### WHAT YOU NEED TO DO
If a line in the data below includes the string "neutral", please return a copy of it.

### DATASET
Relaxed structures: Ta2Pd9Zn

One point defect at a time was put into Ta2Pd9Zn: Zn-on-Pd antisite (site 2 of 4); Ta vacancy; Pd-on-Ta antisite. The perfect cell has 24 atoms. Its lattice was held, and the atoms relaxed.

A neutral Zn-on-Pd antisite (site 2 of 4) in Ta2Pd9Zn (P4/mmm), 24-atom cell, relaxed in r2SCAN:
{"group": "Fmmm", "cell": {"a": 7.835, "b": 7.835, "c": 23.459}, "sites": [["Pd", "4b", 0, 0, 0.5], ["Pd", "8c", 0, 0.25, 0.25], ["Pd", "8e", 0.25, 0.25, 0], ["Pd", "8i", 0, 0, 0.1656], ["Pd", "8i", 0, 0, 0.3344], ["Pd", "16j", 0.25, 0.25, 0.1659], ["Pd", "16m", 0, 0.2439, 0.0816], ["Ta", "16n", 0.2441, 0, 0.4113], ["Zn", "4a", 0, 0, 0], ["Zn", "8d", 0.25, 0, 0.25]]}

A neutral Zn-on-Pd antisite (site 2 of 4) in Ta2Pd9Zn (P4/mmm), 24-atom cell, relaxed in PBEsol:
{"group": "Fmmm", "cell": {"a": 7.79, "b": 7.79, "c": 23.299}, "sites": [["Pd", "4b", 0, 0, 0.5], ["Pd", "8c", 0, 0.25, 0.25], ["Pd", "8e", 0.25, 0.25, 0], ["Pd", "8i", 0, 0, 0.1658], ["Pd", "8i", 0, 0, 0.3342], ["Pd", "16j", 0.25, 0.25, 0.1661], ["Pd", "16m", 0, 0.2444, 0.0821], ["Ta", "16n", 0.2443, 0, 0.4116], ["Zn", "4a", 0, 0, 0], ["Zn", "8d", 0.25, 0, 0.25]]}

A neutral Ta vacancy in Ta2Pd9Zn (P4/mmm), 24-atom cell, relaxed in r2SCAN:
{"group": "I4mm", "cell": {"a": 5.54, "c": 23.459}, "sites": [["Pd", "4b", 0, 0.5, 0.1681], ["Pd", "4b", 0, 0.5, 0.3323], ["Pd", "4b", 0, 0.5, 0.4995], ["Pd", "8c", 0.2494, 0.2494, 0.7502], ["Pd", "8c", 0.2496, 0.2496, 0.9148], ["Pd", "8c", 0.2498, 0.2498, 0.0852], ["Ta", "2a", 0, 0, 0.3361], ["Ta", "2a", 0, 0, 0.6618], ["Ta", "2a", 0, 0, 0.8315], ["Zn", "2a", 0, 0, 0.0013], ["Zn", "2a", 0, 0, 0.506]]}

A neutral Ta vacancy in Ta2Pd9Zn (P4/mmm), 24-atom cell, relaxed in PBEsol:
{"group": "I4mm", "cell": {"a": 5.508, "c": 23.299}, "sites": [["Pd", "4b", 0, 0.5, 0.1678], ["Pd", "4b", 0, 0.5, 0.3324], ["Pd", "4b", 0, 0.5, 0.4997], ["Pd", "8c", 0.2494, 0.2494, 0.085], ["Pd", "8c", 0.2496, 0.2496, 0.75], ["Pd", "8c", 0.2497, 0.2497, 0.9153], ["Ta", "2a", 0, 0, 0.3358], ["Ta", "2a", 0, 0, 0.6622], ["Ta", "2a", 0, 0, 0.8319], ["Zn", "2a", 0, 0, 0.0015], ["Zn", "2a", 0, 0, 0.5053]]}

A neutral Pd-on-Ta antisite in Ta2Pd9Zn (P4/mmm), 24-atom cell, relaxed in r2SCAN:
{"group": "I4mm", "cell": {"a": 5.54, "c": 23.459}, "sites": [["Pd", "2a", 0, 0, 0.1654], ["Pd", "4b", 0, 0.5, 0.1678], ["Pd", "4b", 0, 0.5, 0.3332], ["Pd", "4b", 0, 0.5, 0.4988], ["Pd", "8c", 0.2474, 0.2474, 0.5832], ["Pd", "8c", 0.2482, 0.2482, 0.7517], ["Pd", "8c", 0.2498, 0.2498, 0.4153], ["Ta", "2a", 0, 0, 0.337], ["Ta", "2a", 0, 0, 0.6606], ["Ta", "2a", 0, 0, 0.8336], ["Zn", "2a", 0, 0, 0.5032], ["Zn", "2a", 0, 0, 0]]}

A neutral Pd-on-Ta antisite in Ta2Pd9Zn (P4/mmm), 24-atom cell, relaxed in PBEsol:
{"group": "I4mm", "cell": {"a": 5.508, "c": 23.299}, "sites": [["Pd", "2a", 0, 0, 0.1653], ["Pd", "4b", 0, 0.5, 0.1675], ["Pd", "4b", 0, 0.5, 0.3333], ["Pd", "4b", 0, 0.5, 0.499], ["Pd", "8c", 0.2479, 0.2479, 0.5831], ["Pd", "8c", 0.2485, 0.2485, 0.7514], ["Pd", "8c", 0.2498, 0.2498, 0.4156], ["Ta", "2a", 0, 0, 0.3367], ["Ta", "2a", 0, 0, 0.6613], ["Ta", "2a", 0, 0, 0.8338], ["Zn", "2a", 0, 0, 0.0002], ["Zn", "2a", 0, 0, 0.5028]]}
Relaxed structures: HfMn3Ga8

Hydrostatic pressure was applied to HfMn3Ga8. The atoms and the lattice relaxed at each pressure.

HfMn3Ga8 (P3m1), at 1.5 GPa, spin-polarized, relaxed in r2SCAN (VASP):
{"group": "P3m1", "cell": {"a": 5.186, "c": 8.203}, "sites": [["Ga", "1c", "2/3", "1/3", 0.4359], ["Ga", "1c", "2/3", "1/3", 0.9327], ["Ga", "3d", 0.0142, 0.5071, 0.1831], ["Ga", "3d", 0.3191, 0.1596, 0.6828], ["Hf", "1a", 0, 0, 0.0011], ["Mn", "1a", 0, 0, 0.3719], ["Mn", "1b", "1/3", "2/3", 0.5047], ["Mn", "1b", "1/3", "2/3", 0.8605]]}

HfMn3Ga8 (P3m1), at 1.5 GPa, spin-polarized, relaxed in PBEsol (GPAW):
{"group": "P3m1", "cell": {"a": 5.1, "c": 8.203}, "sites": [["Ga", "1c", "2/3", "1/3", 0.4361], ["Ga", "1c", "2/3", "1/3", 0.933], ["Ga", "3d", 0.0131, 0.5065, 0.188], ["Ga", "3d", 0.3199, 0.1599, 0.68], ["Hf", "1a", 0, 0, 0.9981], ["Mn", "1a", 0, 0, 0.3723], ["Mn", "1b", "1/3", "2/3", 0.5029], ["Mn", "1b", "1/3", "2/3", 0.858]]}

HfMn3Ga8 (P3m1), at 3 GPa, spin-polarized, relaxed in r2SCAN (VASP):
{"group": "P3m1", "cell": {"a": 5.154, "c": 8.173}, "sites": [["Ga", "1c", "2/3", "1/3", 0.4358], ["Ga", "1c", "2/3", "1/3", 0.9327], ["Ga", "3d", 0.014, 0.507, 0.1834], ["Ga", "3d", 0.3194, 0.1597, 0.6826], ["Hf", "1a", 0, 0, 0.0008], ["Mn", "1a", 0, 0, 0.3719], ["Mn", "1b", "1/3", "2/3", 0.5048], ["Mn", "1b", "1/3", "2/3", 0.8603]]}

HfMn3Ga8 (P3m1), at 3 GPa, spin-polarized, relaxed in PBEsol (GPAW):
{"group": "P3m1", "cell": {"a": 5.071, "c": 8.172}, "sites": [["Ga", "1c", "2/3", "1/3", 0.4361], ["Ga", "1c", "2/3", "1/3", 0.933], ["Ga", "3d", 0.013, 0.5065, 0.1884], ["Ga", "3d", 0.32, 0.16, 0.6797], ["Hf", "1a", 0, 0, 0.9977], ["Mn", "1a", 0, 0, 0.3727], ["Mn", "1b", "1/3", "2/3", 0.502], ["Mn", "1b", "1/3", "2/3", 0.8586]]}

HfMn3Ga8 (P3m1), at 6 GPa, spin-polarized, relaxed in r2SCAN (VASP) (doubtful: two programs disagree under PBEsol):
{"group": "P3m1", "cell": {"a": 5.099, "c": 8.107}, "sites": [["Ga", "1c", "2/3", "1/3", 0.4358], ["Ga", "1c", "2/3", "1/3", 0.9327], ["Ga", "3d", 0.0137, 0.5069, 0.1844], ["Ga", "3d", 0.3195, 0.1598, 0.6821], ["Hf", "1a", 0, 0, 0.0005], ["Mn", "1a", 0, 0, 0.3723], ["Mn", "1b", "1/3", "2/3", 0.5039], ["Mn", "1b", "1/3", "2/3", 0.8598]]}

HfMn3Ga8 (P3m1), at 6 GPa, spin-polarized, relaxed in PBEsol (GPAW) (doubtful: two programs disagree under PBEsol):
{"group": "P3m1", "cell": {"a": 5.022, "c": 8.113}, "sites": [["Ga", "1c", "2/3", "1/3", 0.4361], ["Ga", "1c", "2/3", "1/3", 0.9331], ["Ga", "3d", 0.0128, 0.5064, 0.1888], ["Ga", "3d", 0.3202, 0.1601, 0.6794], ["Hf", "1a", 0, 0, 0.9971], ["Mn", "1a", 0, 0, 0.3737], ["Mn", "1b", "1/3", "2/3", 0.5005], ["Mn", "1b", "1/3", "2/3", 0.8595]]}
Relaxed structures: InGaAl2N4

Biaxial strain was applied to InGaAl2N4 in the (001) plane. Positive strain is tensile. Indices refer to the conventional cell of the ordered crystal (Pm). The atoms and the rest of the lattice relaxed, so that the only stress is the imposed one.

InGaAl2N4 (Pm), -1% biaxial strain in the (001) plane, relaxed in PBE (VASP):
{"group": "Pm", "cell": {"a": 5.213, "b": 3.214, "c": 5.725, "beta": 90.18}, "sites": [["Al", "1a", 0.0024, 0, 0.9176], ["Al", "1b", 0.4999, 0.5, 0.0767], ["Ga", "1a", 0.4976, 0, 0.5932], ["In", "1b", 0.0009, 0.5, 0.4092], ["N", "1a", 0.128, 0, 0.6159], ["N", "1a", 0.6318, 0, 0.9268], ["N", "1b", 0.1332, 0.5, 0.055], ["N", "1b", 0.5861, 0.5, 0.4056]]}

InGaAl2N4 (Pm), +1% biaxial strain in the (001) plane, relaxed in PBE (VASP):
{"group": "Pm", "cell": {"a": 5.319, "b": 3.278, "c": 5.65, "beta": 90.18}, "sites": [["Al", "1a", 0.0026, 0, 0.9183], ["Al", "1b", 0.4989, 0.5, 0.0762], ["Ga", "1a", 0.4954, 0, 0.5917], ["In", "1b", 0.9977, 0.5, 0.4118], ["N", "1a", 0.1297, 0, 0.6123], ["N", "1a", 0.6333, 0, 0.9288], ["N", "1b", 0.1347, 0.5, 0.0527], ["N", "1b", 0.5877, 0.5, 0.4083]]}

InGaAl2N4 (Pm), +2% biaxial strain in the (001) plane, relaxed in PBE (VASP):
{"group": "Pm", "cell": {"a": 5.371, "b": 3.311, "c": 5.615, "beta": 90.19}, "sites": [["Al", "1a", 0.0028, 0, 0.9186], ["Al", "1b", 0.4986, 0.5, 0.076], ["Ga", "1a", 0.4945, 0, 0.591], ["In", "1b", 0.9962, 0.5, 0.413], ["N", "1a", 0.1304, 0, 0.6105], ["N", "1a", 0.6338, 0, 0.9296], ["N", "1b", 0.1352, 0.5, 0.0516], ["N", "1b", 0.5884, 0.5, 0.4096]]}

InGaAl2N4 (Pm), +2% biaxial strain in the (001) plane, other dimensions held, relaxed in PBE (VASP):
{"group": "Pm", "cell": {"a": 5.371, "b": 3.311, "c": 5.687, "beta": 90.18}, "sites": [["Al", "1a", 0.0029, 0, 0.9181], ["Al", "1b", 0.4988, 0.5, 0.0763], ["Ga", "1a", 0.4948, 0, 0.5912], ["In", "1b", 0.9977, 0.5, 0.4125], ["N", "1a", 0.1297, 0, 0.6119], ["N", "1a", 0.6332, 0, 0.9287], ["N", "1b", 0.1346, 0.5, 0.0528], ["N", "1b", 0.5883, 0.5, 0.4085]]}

### COMPLETED TASK
A neutral Zn-on-Pd antisite (site 2 of 4) in Ta2Pd9Zn (P4/mmm), 24-atom cell, relaxed in r2SCAN:
A neutral Zn-on-Pd antisite (site 2 of 4) in Ta2Pd9Zn (P4/mmm), 24-atom cell, relaxed in PBEsol:
A neutral Ta vacancy in Ta2Pd9Zn (P4/mmm), 24-atom cell, relaxed in r2SCAN:
A neutral Ta vacancy in Ta2Pd9Zn (P4/mmm), 24-atom cell, relaxed in PBEsol:
A neutral Pd-on-Ta antisite in Ta2Pd9Zn (P4/mmm), 24-atom cell, relaxed in r2SCAN:
A neutral Pd-on-Ta antisite in Ta2Pd9Zn (P4/mmm), 24-atom cell, relaxed in PBEsol:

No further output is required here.